I believe the error is caused by the Cloud Vision API refusing to download images on a domain whose robots.txt file blocks Googlebot or Googlebot-Image.
The workaround that others mentioned is in fact the proper solution: download the images yourself and either pass them in the image.content field or upload them to Google Cloud Storage and use the image.source.gcsImageUri field.
For me, I resolved this issue by requesting URI (e.g.: gs://bucketname/filename.jpg) instead of Public URL or Authenticated URL.
const vision = require('#google-cloud/vision');
function uploadToGoogleCloudlist (req, res, next) {
const originalfilename = req.file.originalname;
const bucketname = "yourbucketname";
const imageURI = "gs://"+bucketname+"/"+originalfilename;
const client = new vision.ImageAnnotatorClient(
{
projectId: 'yourprojectid',
keyFilename: './router/fb/yourprojectid-firebase.json'
}
);
var visionjson;
async function getimageannotation() {
const [result] = await client.imageProperties(imageURI);
visionjson = result;
console.log ("vision result: "+JSON.stringify(visionjson));
return visionjson;
}
getimageannotation().then( function (result){
var datatoup = {
url: imageURI || ' ',
filename: originalfilename || ' ',
available: true,
vision: result,
};
})
.catch(err => {
console.error('ERROR CODE:', err);
});
next();
}
I faced with the same issue several days ago.
In my case the problem happened due to using queues and call api requests in one time from the same ip.
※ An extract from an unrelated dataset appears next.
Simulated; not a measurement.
{"formula": "K3Sb(NO3)3F3", "space_group": "Cmc2_1", "property": "refractive index and optical absorption", "method": {"name": "r²SCAN by independent particles, moved to HSE06's gap, without excitons, local fields, phonons or spin–orbit coupling", "program": "dft", "known_error": "In our tests on 54 crystals with direct gaps over 1.2 eV, it missed the refractive index measured below the gap by 3% on average, while Abbe numbers were about a quarter too high, and absorption near the edge was often only half the measured."}, "notes": ["If p, d or f levels of Sb form a band edge, spin–orbit coupling mixes them, which can brighten a weak or forbidden transition, though not one that parity forbids, and can shrink the spread between polarisations.", "The nitrate ion also absorbs light near 4.1 eV, by an excitation within the ion, which a band gap leaves out (in water at 303 nm: Holliman et al., 2017, Sci. Rep. 7, 11105).", "Coordinates of k are in the reciprocal axes of the conventional cell.", "The remaining notes are on the crystal's structure and ground state.", "The gap in r²SCAN is typically 20 to 30% too narrow, by our tests."], "structure": {"cell": {"a": 11.363, "b": 13.875, "c": 7.232}, "sites": [["K", "4a", 0, 0.0998, 0], ["K", "8b", 0.2074, 0.323, 0.2771], ["Sb", "4a", 0, 0.3658, 0.8442], ["N", "4a", 0, 0.2008, 0.4794], ["N", "8b", 0.2375, 0.0533, 0.2589], ["O", "4a", 0, 0.2188, 0.3091], ["O", "8b", 0.0955, 0.1935, 0.5641], ["O", "8b", 0.1493, 0.0003, 0.2518], ["O", "8b", 0.18, 0.4686, 0.8707], ["O", "8b", 0.2465, 0.1258, 0.1593], ["F", "4a", 0, 0.4214, 0.0904], ["F", "8b", 0.1148, 0.2724, 0.9477]], "relaxed_in": "r²SCAN", "starting_structure": "a calculated one from the Materials Project"}, "values": {"refractive_index_at_long_wavelengths": 1.58, "electronic_permittivity": 2.5, "refractive_index_at_589_nm": 1.6, "refractive_index_at_589_nm_by_polarisation": {"along a": 1.66, "along b": 1.56, "along c": 1.57}, "birefringence_at_long_wavelengths": 0.093, "birefringence_at_589_nm": 0.099, "abbe_number": 42, "onset_of_direct_absorption_at_1_per_μm_eV": 5.63, "onset_above_band_gap_eV": 0.34, "onset_of_direct_absorption_at_10_per_μm_eV": 6.33, "direct_absorption_at_589_nm_per_μm": 0, "efficiency_of_an_ideal_solar_cell_0.5_μm_thick_by_direct_absorption_percent": 0.0}, "ground_state": {"method": "r²SCAN", "program": "dft", "energy_above_hull_meV_per_atom": 52, "magnetic_order": "none"}, "notes_on_the_results": {"notes": ["Every transition is moved up by 1.51 eV, which makes the least direct gap 5.30 eV, as in HSE06. That is also its band gap, to within 0.02 eV.", "The transition across r²SCAN's least direct gap, at a point near k = (0, 0.44, 0.44), is forbidden or nearly so: its Kane energy 2|p|²/m is under 0.01 eV. The first transition at that point whose mean Kane energy is 1 eV or more lies 1.48 eV higher.", "Direct absorption that is under 1 per μm, but can still matter in a thick piece, begins at the least direct gap of 5.30 eV.", "Some polarisation reaches 1 per μm at 5.32 eV, and at 5.67 eV all of them do, a spread of 0.35 eV. By axis, it is first reached at 5.32 eV along a, 5.45 eV along b and 5.62 eV along c. In between, the strongest absorption falls back to 0.15 per μm, at 5.59 eV.", "Up to 12 eV, the mean ε₂, smoothed by 0.1 eV, has 6 peaks, of which the lowest in energy and the most prominent are 8.0 at 7.2 eV, 1.6 at 8.0 eV, 2.6 at 8.7 eV and 1.3 at 11.6 eV.", "The onsets share the error of HSE06's gap. In our tests on crystals other than halides to which it gave 4 to 6 eV, HSE06 missed 14 measured band gaps by 0.4 eV on average, nearly always too narrow, and 28 edges of absorption by as much, either way."]}, "run_times": {"this_property": ["HSE06 single point with band energies (38 atoms, 3×3×3 k-mesh, bands at 6 k-points): 56 s on 32 vCPUs (AMD EPYC).", "r²SCAN single point with independent-particle optics (38 atoms, 36 k-points, 251 bands, k·p interpolation between the k-points): 2.3 min on 4 vCPUs (AMD EPYC).", "r²SCAN single point with independent-particle optics (38 atoms, 36 k-points, 1 k-point for the optics, 67 empty bands): 34 s on 16 vCPUs (AMD EPYC).", "Together these used 48 vCPU-minutes."]}}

After changing the number of parallel processes from 8 to 1, the amount of such kind of errors was reduced from ~30% to less than 1%.
May be it will help somebody. I think there is some internal limits on google side for loading remote images (because as people reported, using google storage also solves the problem).
My hypothesis is that an overall (short) timeout exists on Google API side which limit the number of files that can actually be retrieved.
Sending 16 images for batch-labeling is possible but only 5 o 6 will labelled because the origin webserver hosting the images was unable to return all 16 files within <Google-Timeout> milliseconds.
In my case, the image uri that I was specifying in the request pointed at a large image ~ 4000px x 6000px. When I changed it to a smaller version of the image. The request succeeded
The very same request works for me. It is possible that the image host was temporarily down and/or had issues on their side. If you retry the request it will mostly work for you.